TASK PROMPT: Reproduce nothing but the lines from the one with "directions) 1.171 m_0" down to the last line of the data below.

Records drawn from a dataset
--------------------

compound	space group	system	measured	functional	remark	result
Cu2InGaO4	P-3m1	+1% uniaxial strain along [0001]	-	MACE-MPA-0+D3(BJ) (machine-learned potential)	-	E_strain 1.130 meV/atom; tension-positive uniaxial stress 2.867 GPa
Cs₂NaBiI₆	I4/mmm	-	-	PBE+D3	-	calculated energy gap 1.91 eV
ordered Hf₀.₈Zr₀.₂N	R3̄m	at 15 GPa	-	PBEsol	-	mean atomic volume 10.9 A^3/atom
2H-lead diiodide	-	-2.25% biaxial strain in the (0001) plane, other dimensions held	PbI2 (P-3m1): highest zone-centre phonon 93.97 cm⁻¹ (film, Raman spectroscopy)	PBE+D3(BJ)	without LO-TO splitting	highest Γ-point phonon frequency 117 cm⁻¹
Ga4PAs2Sb	P3m1	-	-	GFN1-xTB (tight binding)	-	arithmetic mean of the Voigt and Reuss shear moduli 26.70 GPa; Hill-averaged Young's modulus 69.57 GPa; C11 95.03 GPa; C12 45.55 GPa; C13 30.88 GPa; C33 125.1 GPa
Ta3Nb4N7	C2/m	at 1.5 GPa	-	r2SCAN	-	DOS within ~0.4 eV of EF 0.368 states/eV per atom
Hf3ZrO8	Pmm2	+0.75% biaxial strain in the (100) plane	-	WC	-	mh* (harmonic average over directions) 1.171 m_0
Ru2PtNi	P3m1	-	-	SevenNet-0 (machine-learned potential)	-	arithmetic mean of the Voigt and Reuss shear moduli 64.59 GPa; Hill-averaged Young's modulus 180.9 GPa; C11 391.0 GPa; C12 268.7 GPa; C13 238.2 GPa; C33 450.5 GPa
ordered Sb₂S₁.₅Se₁.₅	-	two-dimensional structure	-	LDA	-	IP 5.83 eV
Li₁₂Ga₄SO₁₁	Amm2	-	-	PBEsol	-	ρ_calc 3.151 g/cm3; average nearest-neighbor distance 1.905 Å; lattice parameter a 3.541 Å; lattice constant b 13.00 Å; cell length c 13.05 Å; mean distance between the gallium site and the 4 closest atoms 1.958 Å
titanium(III) nitride	-	+1% uniaxial strain along [001]	-	PBE+D3(BJ)-ATM	-	total DOS at the Fermi energy 0.418 states/eV per atom; average Fermi velocity 7.168 10⁵ m/s; E_strain 1.763 meV/atom; tension-positive uniaxial stress 5.871 GPa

--------------------

COMPLETED TASK:
Hf3ZrO8	Pmm2	+0.75% biaxial strain in the (100) plane	-	WC	-	mh* (harmonic average over directions) 1.171 m_0
Ru2PtNi	P3m1	-	-	SevenNet-0 (machine-learned potential)	-	arithmetic mean of the Voigt and Reuss shear moduli 64.59 GPa; Hill-averaged Young's modulus 180.9 GPa; C11 391.0 GPa; C12 268.7 GPa; C13 238.2 GPa; C33 450.5 GPa
ordered Sb₂S₁.₅Se₁.₅	-	two-dimensional structure	-	LDA	-	IP 5.83 eV
Li₁₂Ga₄SO₁₁	Amm2	-	-	PBEsol	-	ρ_calc 3.151 g/cm3; average nearest-neighbor distance 1.905 Å; lattice parameter a 3.541 Å; lattice constant b 13.00 Å; cell length c 13.05 Å; mean distance between the gallium site and the 4 closest atoms 1.958 Å
titanium(III) nitride	-	+1% uniaxial strain along [001]	-	PBE+D3(BJ)-ATM	-	total DOS at the Fermi energy 0.418 states/eV per atom; average Fermi velocity 7.168 10⁵ m/s; E_strain 1.763 meV/atom; tension-positive uniaxial stress 5.871 GPa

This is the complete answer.